Obviously this question is best answered by holding the works of Emerson and Thoreau up to comparison. It is well-known that Ralph Waldo Emerson disapproved of Thoreau's decision to go to jail as an act of civil disobedience. Indeed, he disagreed with the idea of civil disobedience itself. But there is no doubt that Emerson's concept of self-reliance was to a great extent taken to its logical end-point with Thoreau's concept of civil disobedience. Throughout "Self-Reliance," Emerson advocates non-conformity, self-discipline, and the kind of individualism embodied by the phrase "trust thyself." He claims, in general, that great people throughout history had transcended their society precisely because they followed the dictates of their own conscience.
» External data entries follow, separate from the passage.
Relaxed structures: PtCu6Zn

One point defect at a time was put into PtCu6Zn: Cu vacancy (site 1 of 2); Pt-on-Cu antisite (site 1 of 2); Zn vacancy. The perfect cell has 32 atoms. Its lattice was held, and the atoms relaxed.

PtCu6Zn (P4/mmm), relaxed in r2SCAN+SOC:
{"group": "P4/mmm", "cell": {"a": 5.169, "c": 3.654}, "sites": [["Cu", "2f", 0, 0.5, 0], ["Cu", "4k", 0.2542, 0.2542, 0.5], ["Pt", "1a", 0, 0, 0], ["Zn", "1c", 0.5, 0.5, 0]]}

A neutral Cu vacancy (site 1 of 2) in PtCu6Zn (P4/mmm), 32-atom cell, relaxed in r2SCAN:
{"group": "Immm", "cell": {"a": 7.307, "b": 10.344, "c": 10.344}, "sites": [["Cu", "2a", 0, 0, 0], ["Cu", "2b", 0, 0.5, 0.5], ["Cu", "2c", 0, 0, 0.5], ["Cu", "8l", 0, 0.2513, 0.2493], ["Cu", "16o", 0.2487, 0.3777, 0.1257], ["Cu", "16o", 0.2498, 0.3772, 0.3721], ["Pt", "4g", 0, 0.2522, 0], ["Pt", "4h", 0, 0.2498, 0.5], ["Zn", "4i", 0, 0, 0.2512], ["Zn", "4j", 0, 0.5, 0.2441]]}

A neutral Cu vacancy (site 1 of 2) in PtCu6Zn (P4/mmm), 32-atom cell, relaxed in PBEsol:
{"group": "Immm", "cell": {"a": 7.273, "b": 10.302, "c": 10.302}, "sites": [["Cu", "2a", 0, 0, 0], ["Cu", "2b", 0, 0.5, 0.5], ["Cu", "2c", 0, 0, 0.5], ["Cu", "8l", 0, 0.2512, 0.2493], ["Cu", "16o", 0.2488, 0.3776, 0.1255], ["Cu", "16o", 0.2498, 0.3771, 0.3722], ["Pt", "4g", 0, 0.2522, 0], ["Pt", "4h", 0, 0.2499, 0.5], ["Zn", "4i", 0, 0, 0.2511], ["Zn", "4j", 0, 0.5, 0.2436]]}

A neutral Cu vacancy (site 1 of 2) in PtCu6Zn (P4/mmm), 32-atom cell, relaxed in r2SCAN+SOC:
{"group": "Immm", "cell": {"a": 7.308, "b": 10.338, "c": 10.338}, "sites": [["Cu", "2a", 0, 0, 0], ["Cu", "2b", 0, 0.5, 0.5], ["Cu", "2c", 0, 0, 0.5], ["Cu", "8l", 0, 0.2513, 0.2492], ["Cu", "16o", 0.2487, 0.3776, 0.1256], ["Cu", "16o", 0.2498, 0.3772, 0.3721], ["Pt", "4g", 0, 0.2521, 0], ["Pt", "4h", 0, 0.2498, 0.5], ["Zn", "4i", 0, 0, 0.2512], ["Zn", "4j", 0, 0.5, 0.2439]]}

A neutral Pt-on-Cu antisite (site 1 of 2) in PtCu6Zn (P4/mmm), 32-atom cell, relaxed in r2SCAN:
{"group": "Immm", "cell": {"a": 7.307, "b": 10.344, "c": 10.344}, "sites": [["Cu", "2a", 0, 0, 0], ["Cu", "2b", 0, 0.5, 0.5], ["Cu", "2c", 0, 0, 0.5], ["Cu", "8l", 0, 0.2494, 0.25], ["Cu", "16o", 0.2476, 0.1247, 0.3708], ["Cu", "16o", 0.249, 0.3775, 0.3731], ["Pt", "2d", 0, 0.5, 0], ["Pt", "4g", 0, 0.2437, 0], ["Pt", "4h", 0, 0.25, 0.5], ["Zn", "4i", 0, 0, 0.2484], ["Zn", "4j", 0, 0.5, 0.2527]]}

A neutral Pt-on-Cu antisite (site 1 of 2) in PtCu6Zn (P4/mmm), 32-atom cell, relaxed in PBEsol:
{"group": "Immm", "cell": {"a": 7.273, "b": 10.302, "c": 10.302}, "sites": [["Cu", "2a", 0, 0, 0], ["Cu", "2b", 0, 0.5, 0.5], ["Cu", "2c", 0, 0, 0.5], ["Cu", "8l", 0, 0.2495, 0.25], ["Cu", "16o", 0.2477, 0.1248, 0.371], ["Cu", "16o", 0.2491, 0.3773, 0.3733], ["Pt", "2d", 0, 0.5, 0], ["Pt", "4g", 0, 0.2441, 0], ["Pt", "4h", 0, 0.2501, 0.5], ["Zn", "4i", 0, 0, 0.2484], ["Zn", "4j", 0, 0.5, 0.2528]]}

A neutral Pt-on-Cu antisite (site 1 of 2) in PtCu6Zn (P4/mmm), 32-atom cell, relaxed in r2SCAN+SOC:
{"group": "Immm", "cell": {"a": 7.308, "b": 10.338, "c": 10.338}, "sites": [["Cu", "2a", 0, 0, 0], ["Cu", "2b", 0, 0.5, 0.5], ["Cu", "2c", 0, 0, 0.5], ["Cu", "8l", 0, 0.2493, 0.2501], ["Cu", "16o", 0.2476, 0.1247, 0.3709], ["Cu", "16o", 0.249, 0.3774, 0.3732], ["Pt", "2d", 0, 0.5, 0], ["Pt", "4g", 0, 0.244, 0], ["Pt", "4h", 0, 0.2501, 0.5], ["Zn", "4i", 0, 0, 0.2484], ["Zn", "4j", 0, 0.5, 0.2528]]}

A neutral Zn vacancy in PtCu6Zn (P4/mmm), 32-atom cell, relaxed in r2SCAN:
{"group": "I4/mmm", "cell": {"a": 10.344, "c": 7.307}, "sites": [["Cu", "8i", 0, 0.2486, 0], ["Cu", "8j", 0, 0.2468, 0.5], ["Cu", "16k", 0.1232, 0.3768, 0.25], ["Cu", "16m", 0.1213, 0.1213, 0.2529], ["Pt", "8h", 0.249, 0.249, 0.5], ["Zn", "2a", 0, 0, 0], ["Zn", "4c", 0, 0.5, 0]]}

A neutral Zn vacancy in PtCu6Zn (P4/mmm), 32-atom cell, relaxed in PBEsol:
{"group": "I4/mmm", "cell": {"a": 10.302, "c": 7.273}, "sites": [["Cu", "8i", 0, 0.2486, 0], ["Cu", "8j", 0, 0.2465, 0.5], ["Cu", "16k", 0.1233, 0.3767, 0.25], ["Cu", "16m", 0.1214, 0.1214, 0.2531], ["Pt", "8h", 0.2493, 0.2493, 0.5], ["Zn", "2a", 0, 0, 0], ["Zn", "4c", 0, 0.5, 0]]}

A neutral Zn vacancy in PtCu6Zn (P4/mmm), 32-atom cell, relaxed in r2SCAN+SOC:
{"group": "I4/mmm", "cell": {"a": 10.338, "c": 7.308}, "sites": [["Cu", "8i", 0, 0.2486, 0], ["Cu", "8j", 0, 0.2466, 0.5], ["Cu", "16k", 0.1232, 0.3768, 0.25], ["Cu", "16m", 0.1214, 0.1214, 0.2529], ["Pt", "8h", 0.249, 0.249, 0.5], ["Zn", "2a", 0, 0, 0], ["Zn", "4c", 0, 0.5, 0]]}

Thoreau agreed with all of that, but sought to understand how an individual could function in a civil society, particularly one that was democratic, when his conscience ran counter to the laws of that society. In other words, in a majoritarian democracy, what was one to do when the majority was wrong? Thoreau's answer was that the state had no authority over a man's soul, and that if a law ran contrary to the dictates of one's conscience, one was under no moral obligation to obey it. This was his rationale for refusing to pay a poll tax, and he served a very short jail term as a consequence. He urged his readers to consider their individual consciences in relation to the law:
[I]f it [the law] is of such a nature that it requires you to be the agent of injustice to another, then, I say, break the law. Let your life be a counter-friction to stop the machine. What I have to do is to see, at any rate, that I do not lend myself to the wrong which I condemn.
So in many ways, Thoreau is living the philosophy of self-reliance, in the sense that he does not look to the state (in America, the people) for guidance as to righteousness. What these two philosophies had in common, then, is that they encouraged people to look inward, to value their own consciences.